Our Community at Winchester Confronts the Cold War
Of the 10 workers queried on this question by the Winchester News, August 15, 1958, most seemed to feel that “”beating communism” and “defeating Russia” were synonymous with achieving ‘world peace.’
Sal Capasso of the Casting Shop thought ‘Chances are pretty good’ because ‘we’ve called [the Russians’] bluff by sending troops to the Middle East.’
Robert Stackpole, Gun Assembly: ‘The way the President has sent troops overseas is helping world peace. We’re calling Russia’s bluff…Peace is being made right how by these different actions.’
Nevertheless, Capasso, Vince Criscuolo from the Mill Stockroom and Leonard Cables from the Barrel Shop also expressed confidence in the work of the United Nations.
Capasso: ‘The U.N. and Hammarskjold [Dag Hammarskjold, then President of the United Nations General Assembly] have been doing a pretty good job of finding out what the trouble is and trying to do something about it. I think the coming generation will see peace.’
Criscuolo: ‘I have confidence in the U.N. Everyone has something to lose—if one gets hurt, they all do. In the long run, we’ll beat communism. We can take it by the numbers. ‘
Cables: ‘I think they can work something out through the U.N. and get together, as in the summit meeting.’
Others were cautious or pessimistic, still viewing Russia and/ or communism as the obstacles to world peace.
Fedora Surato, Model 50: ‘Russia seems to disagree a lot, but we can overcome communism and work something out if they are really sincere about wanting peace.’
Eddie Estes from the Garage: ‘I think everybody’s very selfish; like Russia—they want to take over the better parts of the earth. I don’t see any peace in sight.’
Some evoked religious faith as a means of ‘defeating communism.’

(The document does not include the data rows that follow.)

{"formula": "BPSG with an atomic ratio B:P:Si = 3:2:14 (modeled as Si28B6P4O75)", "case": "one NH3 molecule, at the diffusion bottleneck of one supercell, ring containing 8 Si, 1 B, 2 P and 11 O, centred 2.25 Å from the nearest atom of the undistorted network, closest approach H···O 2.10 Å", "xc": "r2SCAN+rVV10", "remark": "not checked against measurements; the glass is a bond-switching model; the barrier is only a lower bound for its path; a lower path may be missing", "bottleneck energy of the easiest permeation path through the glass, relative to the permeant in vacuum [eV]": 0.08, "Ea for diffusion (highest transition state on the easiest route through the glass vs. the most stable site) [eV]": 1.55, "zero-point contribution to the permeation barrier [eV]": 0.08}
{"formula": "amorphous SiO2", "case": "one Ar atom, at one cell's bottleneck, in a ring of 8 Si and 8 O atoms, centred 2.03 Å from the nearest atom of the undisturbed glass, closest contact Ar to O 2.62 Å", "xc": "r2SCAN on r2SCAN+rVV10 geometries", "remark": "not checked against measurements; a learned potential made the glass", "bottleneck energy of the easiest permeation path through the glass, relative to the permeant in vacuum [eV]": 1.38, "Ea for diffusion (highest transition state on the easiest route through the glass vs. the most stable site) [eV]": 1.48}
{"formula": "non-crystalline HfO2", "case": "one N2 molecule", "xc": "PBE0-D3(BJ) on r2SCAN+rVV10 geometries", "remark": "not checked against measurements; a learned potential made the glass; for the intact gas, which may also react with the glass; in some cells the gas reacts beyond the saddle, or a lower path may be missing, or the gas is partly an ion, which semilocal DFT favours, or the gas only turns or shifts at the saddle", "gas permeation barrier, taken as the maximum insertion energy along the easiest path through the glass with respect to the free gas (median of 5 supercells) [eV]": 5.03, "median diffusion barrier over 5 cells (highest point on the lowest-barrier path through the glass, relative to the lowest-energy site) [eV]": 3.33}
{"formula": "a-SiCN:H with 21 at.% H (modeled as Si46N32C26H28)", "case": "one Kr atom, site: bottleneck of one cell, ring atoms: 11 Si, 5 C, 6 N, center to nearest atom of undisturbed glass: 1.73 Å, closest contact: Kr–H 2.34 Å", "xc": "r2SCAN on r2SCAN+rVV10 geometries", "remark": "not checked against measurements; the glass is a bond-switching model", "bottleneck energy of the easiest permeation path through the glass, relative to the permeant in vacuum [eV]": 1.44}
{"formula": "organosilicate glass (SiCOH) with one methyl group to three Si (modelled as Si30C10O55H30)", "case": "one Cl2 molecule, at one cell's bottleneck, in a ring of 9 Si and 9 O atoms, centred 2.11 Å from the nearest atom of the undisturbed glass, closest contact Cl to O 2.58 Å", "xc": "PBE0-D3(BJ) on r2SCAN+rVV10 geometries", "remark": "not checked against measurements; the glass is a bond-switching model; a lower path may be missing", "bottleneck energy of the easiest permeation path through the glass, relative to the permeant in vacuum [eV]": 0.96, "Ea for diffusion (highest transition state on the easiest route through the glass vs. the most stable site) [eV]": 1.44}
{"formula": "Si32C16O48H32 supercell representing OSG (SiCOH) with one CH2 bridge per three oxygen bridges", "case": "one HF molecule, site: bottleneck of one cell, ring atoms: 9 Si, 3 C, 6 O, center to nearest atom of undisturbed glass: 1.52 Å, closest contact: F–H 2.17 Å", "xc": "r2SCAN+rVV10", "remark": "not checked against measurements; the glass is a bond-switching model", "bottleneck energy of the easiest permeation path through the glass, relative to the permeant in vacuum [eV]": -0.16, "Ea for diffusion (highest transition state on the easiest route through the glass vs. the most stable site) [eV]": 0.44, "zero-point contribution to the permeation barrier [eV]": 0.04}
{"formula": "OSG (SiCOH) with two methyl groups per three Si atoms (modeled as Si27C18O45H54)", "case": "one Ar atom, at one supercell's bottleneck, with a closest Ar–H contact of 2.74 Å and its centre 1.8 Å from the nearest atom of the empty host", "xc": "r2SCAN+rVV10", "remark": "not checked against measurements; the glass is a bond-switching model", "bottleneck energy of the easiest permeation path through the glass, relative to the permeant in vacuum [eV]": 0.09, "Ea for diffusion (highest transition state on the easiest route through the glass vs. the most stable site) [eV]": 0.33, "zero-point contribution to the permeation barrier [eV]": 0.01}
{"formula": "phosphosilicate glass (PSG) with P:Si = 1:8 (Si32P4O74 model)", "case": "one N2 molecule", "xc": "r2SCAN on r2SCAN+rVV10 geometries", "remark": "not checked against measurements; the glass is a bond-switching model", "gas permeation barrier, taken as the maximum insertion energy along the easiest path through the glass with respect to the free gas (median of 5 supercells) [eV]": 1.07, "median diffusion barrier over 5 cells (highest point on the lowest-barrier path through the glass, relative to the lowest-energy site) [eV]": 1.13}
{"formula": "FSG dielectric (SiOF) with [F] = 7 at.% (Si36F8O68)", "case": "one Kr atom, passing through a ring of 11 Si and 11 O at one periodic cell's bottleneck, centred 2.11 Å from the nearest atom of the undisturbed structure, closest contact 2.88 Å between Kr of the gas and O of the glass", "xc": "r2SCAN+rVV10", "remark": "not checked against measurements; the glass is a bond-switching model", "bottleneck energy of the easiest permeation path through the glass, relative to the permeant in vacuum [eV]": 0.92, "Ea for diffusion (highest transition state on the easiest route through the glass vs. the most stable site) [eV]": 1.20, "zero-point contribution to the permeation barrier [eV]": 0.01}
{"formula": "amorphous silicon oxycarbide with 9% C and no H (modelled as Si42C10O64)", "case": "one He atom, at one cell's bottleneck, in a ring of 10 Si, 1 C and 9 O atoms, centred 2.34 Å from the nearest atom of the undisturbed glass, closest contact He to O 2.38 Å", "xc": "r2SCAN+rVV10", "remark": "not checked against measurements; the glass is a bond-switching model", "bottleneck energy of the easiest permeation path through the glass, relative to the permeant in vacuum [eV]": 0.12, "Ea for diffusion (highest transition state on the easiest route through the glass vs. the most stable site) [eV]": 0.16, "zero-point contribution to the permeation barrier [eV]": 0.03}
{"formula": "non-crystalline Ga2O3", "case": "one He atom", "xc": "rev-vdW-DF2 on r2SCAN+rVV10 geometries", "remark": "not checked against measurements; a learned potential made the glass", "gas permeation barrier, taken as the maximum insertion energy along the easiest path through the glass with respect to the free gas (median of 5 supercells) [eV]": 1.46, "median diffusion barrier over 5 cells (highest point on the lowest-barrier path through the glass, relative to the lowest-energy site) [eV]": 1.26}
{"formula": "amorphous SiN:H network in which H makes up 20% of the atoms (Si44N62H26 cell)", "case": "one H2 molecule, bottleneck aperture in one simulation box, ringed by 6 Si and 6 N atoms, centered 1.72 Å from the closest atom of the empty glass, 1.76 Å H-to-H closest contact", "xc": "r2SCAN on r2SCAN+rVV10 geometries", "remark": "not checked against measurements; the glass is a bond-switching model", "bottleneck energy of the easiest permeation path through the glass, relative to the permeant in vacuum [eV]": 1.59, "Ea for diffusion (highest transition state on the easiest route through the glass vs. the most stable site) [eV]": 1.53}
{"formula": "amorphous Si40O40N18C10H14 cell representing SiOCN with 11 at.% H", "case": "one CO molecule, at one cell's bottleneck, in a ring of 11 Si, 1 C, 3 N and 7 O atoms, centred 2.24 Å from the nearest atom of the undisturbed glass, closest contact C to H 2.34 Å", "xc": "r2SCAN on r2SCAN+rVV10 geometries", "remark": "not checked against measurements; the glass is a bond-switching model; for the intact gas, which may also react with the glass", "bottleneck energy of the easiest permeation path through the glass, relative to the permeant in vacuum [eV]": 0.33, "Ea for diffusion (highest transition state on the easiest route through the glass vs. the most stable site) [eV]": 0.47}
{"formula": "a-C:H with 36 at.% H (modeled as C96H54)", "case": "one triplet O2 molecule, bottleneck in one amorphous cell, ringed by 23 C atoms, centred 1.54 Å from the closest atom of the unperturbed matrix, shortest contact d(O–H) = 2.02 Å", "xc": "r2SCAN on r2SCAN+rVV10 geometries", "remark": "not checked against measurements; the glass is a bond-switching model; the search can miss sites where the gas takes an electron or reacts; the top is approximate, as no saddle converged", "bottleneck energy of the easiest permeation path through the glass, relative to the permeant in vacuum [eV]": 1.55, "Ea for diffusion (highest transition state on the easiest route through the glass vs. the most stable site) [eV]": 1.29}
{"formula": "hydrogenated amorphous silicon carbide (SiC:H) with 42% H (modelled as Si40C44H60)", "case": "one Xe atom, at one cell's bottleneck, centred 1.59 Å from the nearest atom of the undisturbed glass, closest contact Xe to H 2.15 Å", "xc": "rev-vdW-DF2 on r2SCAN+rVV10 geometries", "remark": "not checked against measurements; the glass is a bond-switching model", "bottleneck energy of the easiest permeation path through the glass, relative to the permeant in vacuum [eV]": 2.97, "Ea for diffusion (highest transition state on the easiest route through the glass vs. the most stable site) [eV]": 2.32}
{"formula": "amorphous SiO2 (OH/Si = 1/6, modeled as Si36O75H6)", "case": "one triplet O2 molecule, permeation bottleneck of one glass cell, within a ring comprising 10 silicon and 10 oxygen atoms, nearest atom of the undisturbed matrix 2.28 Å from the centre, shortest contact 2.58 Å, O to O", "xc": "rev-vdW-DF2 on r2SCAN+rVV10 geometries", "remark": "not checked against measurements; the glass is a bond-switching model; the search can miss sites where the gas takes an electron or reacts", "bottleneck energy of the easiest permeation path through the glass, relative to the permeant in vacuum [eV]": 0.37, "Ea for diffusion (highest transition state on the easiest route through the glass vs. the most stable site) [eV]": 0.61}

Henry Parker of the Battery Shop: ‘All of the nations can meet together and work things out by discussing it. I think we can overcome communism. We have to take care of our allies and pray a little harder. That’s important.’
Mary Gosch, 24-D Arms: ‘Until people learn to live together, I don’t think there will be any peace. Our only hope is that our President will work for us. We’re strong enough to beat communism by our religious faith alone. People of today have a lot of religious education.’
Thomas Morsicato, of the Sheet Metal Shop, felt that peace was possible, but sadly, not at hand: ‘It could happen if all the nations got together and tried to get along with one another. As long as we and the allied countries keep strong and keep our standard of living, we can keep communism away from here. But the way things are, peace is far away.’
Only Francis Quinn from the Receiver Shop mentioned the unprecedented weapon of mass destruction used by the United States in 1945 as a new factor, and he didn’t appear hopeful that any lesson had been learned: ‘One country is just as afraid of war as another. They know what the situation with the atomic bomb is. They should do away with all the armies, but that will never work out. If people want a war, they’re going to have one.’